Mitt Romney looks increasingly like Michael Bluth in the TV show Arrested Development, unable to stop his family from careening towards oblivion
My favourite TV programme of all time is, easily, Arrested Development, the brilliant show about the fall of a once powerful family, brought down by their own weaknesses, corruption and self-centredness. The sensible adult son, Michael Bluth, tries to rescue his family name and reunite his relatives but the family have no interest in helping Michael or themselves, bent as they are on self-destruction. Whether this is down to selfishness, short-sightedness or stupidity is not always clear but, for whatever reason, Michael can only watch as his family careen ever closer to their end, acting more deranged as they go.
================================
Decide whether each statement agrees with the text on Mitt Romney and Arrested Development, answering yes or no and quoting the deciding words exactly: (a) Michael Bluth attempts to bring his relatives back together; (b) the family are keen to help Michael; (c) the writer ranks another TV show above Arrested Development.
================================
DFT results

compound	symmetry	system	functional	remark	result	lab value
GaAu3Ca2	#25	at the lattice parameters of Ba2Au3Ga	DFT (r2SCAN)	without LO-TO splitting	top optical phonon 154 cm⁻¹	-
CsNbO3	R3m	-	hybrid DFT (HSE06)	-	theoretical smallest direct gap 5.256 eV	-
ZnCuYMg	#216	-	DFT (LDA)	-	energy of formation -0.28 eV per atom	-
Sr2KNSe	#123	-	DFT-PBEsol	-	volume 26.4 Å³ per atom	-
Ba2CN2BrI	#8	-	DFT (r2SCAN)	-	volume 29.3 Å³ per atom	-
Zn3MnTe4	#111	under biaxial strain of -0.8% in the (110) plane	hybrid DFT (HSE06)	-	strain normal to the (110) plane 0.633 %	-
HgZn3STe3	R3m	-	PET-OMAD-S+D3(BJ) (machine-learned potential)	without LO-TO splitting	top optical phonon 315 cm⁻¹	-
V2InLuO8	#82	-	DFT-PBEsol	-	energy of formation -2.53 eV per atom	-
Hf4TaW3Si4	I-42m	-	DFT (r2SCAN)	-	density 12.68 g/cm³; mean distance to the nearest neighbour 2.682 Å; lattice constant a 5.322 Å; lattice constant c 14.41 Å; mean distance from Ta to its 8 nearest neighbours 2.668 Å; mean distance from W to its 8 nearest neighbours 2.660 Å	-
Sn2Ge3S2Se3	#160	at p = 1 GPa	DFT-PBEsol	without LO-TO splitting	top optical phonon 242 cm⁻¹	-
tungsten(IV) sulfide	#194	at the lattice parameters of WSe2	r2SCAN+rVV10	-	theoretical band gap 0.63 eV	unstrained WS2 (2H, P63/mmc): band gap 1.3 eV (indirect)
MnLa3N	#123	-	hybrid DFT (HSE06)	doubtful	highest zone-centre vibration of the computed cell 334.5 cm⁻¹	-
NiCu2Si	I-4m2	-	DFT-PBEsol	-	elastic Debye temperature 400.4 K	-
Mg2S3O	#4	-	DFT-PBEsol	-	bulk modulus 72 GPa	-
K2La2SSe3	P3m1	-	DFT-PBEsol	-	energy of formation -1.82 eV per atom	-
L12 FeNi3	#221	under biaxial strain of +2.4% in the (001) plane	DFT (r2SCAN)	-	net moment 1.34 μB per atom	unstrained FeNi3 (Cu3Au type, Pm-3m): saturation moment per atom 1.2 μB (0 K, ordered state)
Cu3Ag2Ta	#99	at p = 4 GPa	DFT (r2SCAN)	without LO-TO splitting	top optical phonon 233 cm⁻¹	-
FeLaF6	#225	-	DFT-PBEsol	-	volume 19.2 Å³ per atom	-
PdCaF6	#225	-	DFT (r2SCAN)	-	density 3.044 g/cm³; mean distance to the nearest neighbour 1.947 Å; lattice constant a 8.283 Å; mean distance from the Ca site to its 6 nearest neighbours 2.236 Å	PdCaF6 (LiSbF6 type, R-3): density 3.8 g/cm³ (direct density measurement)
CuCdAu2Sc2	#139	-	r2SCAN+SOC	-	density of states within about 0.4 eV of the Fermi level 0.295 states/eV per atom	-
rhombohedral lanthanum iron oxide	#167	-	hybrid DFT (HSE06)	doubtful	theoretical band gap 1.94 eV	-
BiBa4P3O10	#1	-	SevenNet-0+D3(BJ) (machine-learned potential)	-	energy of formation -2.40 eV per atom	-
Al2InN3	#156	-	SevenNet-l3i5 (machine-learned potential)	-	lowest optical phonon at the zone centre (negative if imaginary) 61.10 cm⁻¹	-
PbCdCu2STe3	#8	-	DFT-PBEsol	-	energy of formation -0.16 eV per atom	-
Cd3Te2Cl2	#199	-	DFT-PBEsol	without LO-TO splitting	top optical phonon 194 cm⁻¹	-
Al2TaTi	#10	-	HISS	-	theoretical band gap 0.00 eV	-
================================
### TASK RESPONSE
(a) Yes: "tries to rescue his family name and reunite his relatives"
(b) No: "the family have no interest in helping Michael or themselves"
(c) No: "My favourite TV programme of all time is, easily, Arrested Development"